**Work to complete:**
Would you output the entries below only from the line containing "The conduction band of Pb9As4S15" through the line containing "Take the band", exactly as they stand and with both ends included?

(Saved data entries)

= Beginning of Section =

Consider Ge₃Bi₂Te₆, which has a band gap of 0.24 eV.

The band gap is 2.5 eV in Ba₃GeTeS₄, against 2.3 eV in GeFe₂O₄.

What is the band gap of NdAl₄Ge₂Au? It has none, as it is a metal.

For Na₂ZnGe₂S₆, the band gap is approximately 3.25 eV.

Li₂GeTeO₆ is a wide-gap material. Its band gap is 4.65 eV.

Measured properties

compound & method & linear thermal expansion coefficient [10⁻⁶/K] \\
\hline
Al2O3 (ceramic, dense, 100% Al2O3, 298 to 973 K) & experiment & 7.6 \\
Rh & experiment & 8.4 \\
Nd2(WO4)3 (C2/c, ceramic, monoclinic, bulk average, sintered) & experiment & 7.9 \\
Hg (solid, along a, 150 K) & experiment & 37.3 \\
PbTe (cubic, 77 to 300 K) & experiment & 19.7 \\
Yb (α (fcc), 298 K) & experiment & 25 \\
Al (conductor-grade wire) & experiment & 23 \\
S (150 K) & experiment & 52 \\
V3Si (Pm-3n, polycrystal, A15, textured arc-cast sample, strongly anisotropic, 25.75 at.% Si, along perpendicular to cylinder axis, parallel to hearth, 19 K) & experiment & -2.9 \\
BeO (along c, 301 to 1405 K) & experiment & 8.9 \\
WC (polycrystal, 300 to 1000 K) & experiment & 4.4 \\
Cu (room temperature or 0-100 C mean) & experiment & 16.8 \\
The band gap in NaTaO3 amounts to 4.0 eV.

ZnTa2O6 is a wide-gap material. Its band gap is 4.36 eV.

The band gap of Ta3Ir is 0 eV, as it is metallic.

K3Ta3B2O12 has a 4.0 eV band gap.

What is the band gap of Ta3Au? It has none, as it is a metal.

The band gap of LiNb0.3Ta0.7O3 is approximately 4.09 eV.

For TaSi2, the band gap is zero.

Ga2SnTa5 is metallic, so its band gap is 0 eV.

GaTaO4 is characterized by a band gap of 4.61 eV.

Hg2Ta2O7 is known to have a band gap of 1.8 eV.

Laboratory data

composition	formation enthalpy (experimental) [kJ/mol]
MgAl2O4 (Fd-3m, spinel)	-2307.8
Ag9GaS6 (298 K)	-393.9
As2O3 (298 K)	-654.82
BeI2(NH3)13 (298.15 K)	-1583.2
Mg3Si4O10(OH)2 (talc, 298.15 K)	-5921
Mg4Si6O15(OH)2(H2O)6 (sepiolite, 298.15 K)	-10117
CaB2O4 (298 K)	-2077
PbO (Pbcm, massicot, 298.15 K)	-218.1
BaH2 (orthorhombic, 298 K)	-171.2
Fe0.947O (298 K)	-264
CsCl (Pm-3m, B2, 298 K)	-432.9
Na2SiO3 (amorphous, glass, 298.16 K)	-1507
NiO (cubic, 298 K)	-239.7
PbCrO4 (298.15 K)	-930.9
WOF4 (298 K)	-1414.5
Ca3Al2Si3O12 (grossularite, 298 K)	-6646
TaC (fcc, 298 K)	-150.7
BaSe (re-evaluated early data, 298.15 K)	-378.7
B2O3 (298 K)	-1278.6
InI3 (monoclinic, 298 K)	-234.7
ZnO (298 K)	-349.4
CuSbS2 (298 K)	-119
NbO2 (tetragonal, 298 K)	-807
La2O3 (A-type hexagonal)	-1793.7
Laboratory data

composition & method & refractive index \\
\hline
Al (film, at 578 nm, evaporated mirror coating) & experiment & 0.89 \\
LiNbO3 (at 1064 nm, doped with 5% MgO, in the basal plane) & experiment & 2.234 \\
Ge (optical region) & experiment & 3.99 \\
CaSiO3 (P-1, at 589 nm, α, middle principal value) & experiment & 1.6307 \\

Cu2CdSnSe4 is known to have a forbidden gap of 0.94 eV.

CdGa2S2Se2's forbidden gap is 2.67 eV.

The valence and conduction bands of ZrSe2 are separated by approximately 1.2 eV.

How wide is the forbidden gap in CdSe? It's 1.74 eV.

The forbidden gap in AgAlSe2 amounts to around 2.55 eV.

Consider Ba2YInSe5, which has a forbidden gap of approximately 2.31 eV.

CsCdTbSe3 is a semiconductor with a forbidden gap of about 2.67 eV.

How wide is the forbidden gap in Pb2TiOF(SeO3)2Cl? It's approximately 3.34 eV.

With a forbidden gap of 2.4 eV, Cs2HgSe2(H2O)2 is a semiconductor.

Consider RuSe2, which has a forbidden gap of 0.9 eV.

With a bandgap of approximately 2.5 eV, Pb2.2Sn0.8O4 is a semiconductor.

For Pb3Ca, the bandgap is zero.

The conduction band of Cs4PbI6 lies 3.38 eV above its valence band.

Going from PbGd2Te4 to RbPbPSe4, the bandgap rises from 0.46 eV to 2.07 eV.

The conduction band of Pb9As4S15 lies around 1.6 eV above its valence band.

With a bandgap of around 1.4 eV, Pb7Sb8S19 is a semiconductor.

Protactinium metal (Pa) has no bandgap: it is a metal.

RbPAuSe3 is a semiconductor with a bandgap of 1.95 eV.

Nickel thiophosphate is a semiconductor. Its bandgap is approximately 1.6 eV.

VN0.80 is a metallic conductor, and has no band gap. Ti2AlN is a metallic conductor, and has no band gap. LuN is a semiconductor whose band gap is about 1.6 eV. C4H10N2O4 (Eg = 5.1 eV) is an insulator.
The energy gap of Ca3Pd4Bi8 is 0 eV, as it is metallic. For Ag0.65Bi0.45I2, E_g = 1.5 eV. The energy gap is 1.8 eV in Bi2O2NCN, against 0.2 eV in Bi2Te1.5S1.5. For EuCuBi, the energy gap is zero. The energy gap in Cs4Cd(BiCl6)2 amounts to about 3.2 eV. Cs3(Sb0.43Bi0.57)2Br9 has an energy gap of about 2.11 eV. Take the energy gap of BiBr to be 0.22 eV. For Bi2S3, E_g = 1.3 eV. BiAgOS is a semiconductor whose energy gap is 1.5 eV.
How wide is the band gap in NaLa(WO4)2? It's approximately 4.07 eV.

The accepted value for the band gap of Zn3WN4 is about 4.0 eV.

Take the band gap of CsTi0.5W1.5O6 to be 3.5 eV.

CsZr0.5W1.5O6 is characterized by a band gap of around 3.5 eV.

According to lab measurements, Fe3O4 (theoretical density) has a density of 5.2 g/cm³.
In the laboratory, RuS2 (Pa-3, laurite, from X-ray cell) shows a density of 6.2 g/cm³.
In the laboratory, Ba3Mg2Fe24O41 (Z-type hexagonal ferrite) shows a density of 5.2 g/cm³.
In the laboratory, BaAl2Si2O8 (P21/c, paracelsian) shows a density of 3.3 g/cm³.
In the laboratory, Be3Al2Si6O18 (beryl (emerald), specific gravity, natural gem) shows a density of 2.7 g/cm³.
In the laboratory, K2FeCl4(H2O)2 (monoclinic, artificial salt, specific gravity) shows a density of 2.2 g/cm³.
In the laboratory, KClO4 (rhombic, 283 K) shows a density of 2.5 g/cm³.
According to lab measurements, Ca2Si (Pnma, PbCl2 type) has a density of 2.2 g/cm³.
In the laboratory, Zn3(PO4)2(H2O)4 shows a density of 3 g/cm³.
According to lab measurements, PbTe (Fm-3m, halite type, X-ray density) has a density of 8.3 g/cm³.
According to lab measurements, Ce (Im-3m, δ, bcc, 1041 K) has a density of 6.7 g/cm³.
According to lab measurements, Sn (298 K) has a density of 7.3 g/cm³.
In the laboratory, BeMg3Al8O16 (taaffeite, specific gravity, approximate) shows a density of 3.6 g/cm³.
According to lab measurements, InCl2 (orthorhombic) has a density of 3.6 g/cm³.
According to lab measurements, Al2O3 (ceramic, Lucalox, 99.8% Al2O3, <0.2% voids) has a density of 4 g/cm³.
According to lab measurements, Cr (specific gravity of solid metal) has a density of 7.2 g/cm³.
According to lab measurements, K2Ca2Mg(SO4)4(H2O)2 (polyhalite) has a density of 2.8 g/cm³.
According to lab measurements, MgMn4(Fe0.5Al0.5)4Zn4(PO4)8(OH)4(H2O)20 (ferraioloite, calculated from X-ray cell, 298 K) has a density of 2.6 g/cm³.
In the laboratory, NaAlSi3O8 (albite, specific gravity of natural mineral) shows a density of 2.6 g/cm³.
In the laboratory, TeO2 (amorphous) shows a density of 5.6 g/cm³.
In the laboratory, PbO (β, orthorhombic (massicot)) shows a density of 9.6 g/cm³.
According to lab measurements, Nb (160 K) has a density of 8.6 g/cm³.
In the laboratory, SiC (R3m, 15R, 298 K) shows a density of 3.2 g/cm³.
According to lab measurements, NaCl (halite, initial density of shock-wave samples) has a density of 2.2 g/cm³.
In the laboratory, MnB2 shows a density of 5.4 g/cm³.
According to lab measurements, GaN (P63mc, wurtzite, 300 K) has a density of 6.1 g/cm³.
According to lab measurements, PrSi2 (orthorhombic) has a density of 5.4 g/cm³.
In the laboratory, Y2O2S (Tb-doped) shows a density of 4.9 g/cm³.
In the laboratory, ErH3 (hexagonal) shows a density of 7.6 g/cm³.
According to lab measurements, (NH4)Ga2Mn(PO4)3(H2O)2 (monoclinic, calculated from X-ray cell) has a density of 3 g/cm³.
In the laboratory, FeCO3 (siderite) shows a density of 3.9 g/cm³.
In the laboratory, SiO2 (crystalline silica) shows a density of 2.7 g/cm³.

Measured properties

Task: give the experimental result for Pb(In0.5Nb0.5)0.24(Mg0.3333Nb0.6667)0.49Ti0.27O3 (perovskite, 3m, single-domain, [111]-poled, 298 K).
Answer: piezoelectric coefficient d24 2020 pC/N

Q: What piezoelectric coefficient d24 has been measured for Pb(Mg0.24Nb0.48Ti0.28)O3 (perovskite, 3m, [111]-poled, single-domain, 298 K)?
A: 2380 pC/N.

= End of Section =

**Answer to this exercise:**
The conduction band of Pb9As4S15 lies around 1.6 eV above its valence band.

With a bandgap of around 1.4 eV, Pb7Sb8S19 is a semiconductor.

Protactinium metal (Pa) has no bandgap: it is a metal.

RbPAuSe3 is a semiconductor with a bandgap of 1.95 eV.

Nickel thiophosphate is a semiconductor. Its bandgap is approximately 1.6 eV.

VN0.80 is a metallic conductor, and has no band gap. Ti2AlN is a metallic conductor, and has no band gap. LuN is a semiconductor whose band gap is about 1.6 eV. C4H10N2O4 (Eg = 5.1 eV) is an insulator.
The energy gap of Ca3Pd4Bi8 is 0 eV, as it is metallic. For Ag0.65Bi0.45I2, E_g = 1.5 eV. The energy gap is 1.8 eV in Bi2O2NCN, against 0.2 eV in Bi2Te1.5S1.5. For EuCuBi, the energy gap is zero. The energy gap in Cs4Cd(BiCl6)2 amounts to about 3.2 eV. Cs3(Sb0.43Bi0.57)2Br9 has an energy gap of about 2.11 eV. Take the energy gap of BiBr to be 0.22 eV. For Bi2S3, E_g = 1.3 eV. BiAgOS is a semiconductor whose energy gap is 1.5 eV.
How wide is the band gap in NaLa(WO4)2? It's approximately 4.07 eV.

The accepted value for the band gap of Zn3WN4 is about 4.0 eV.

Take the band gap of CsTi0.5W1.5O6 to be 3.5 eV.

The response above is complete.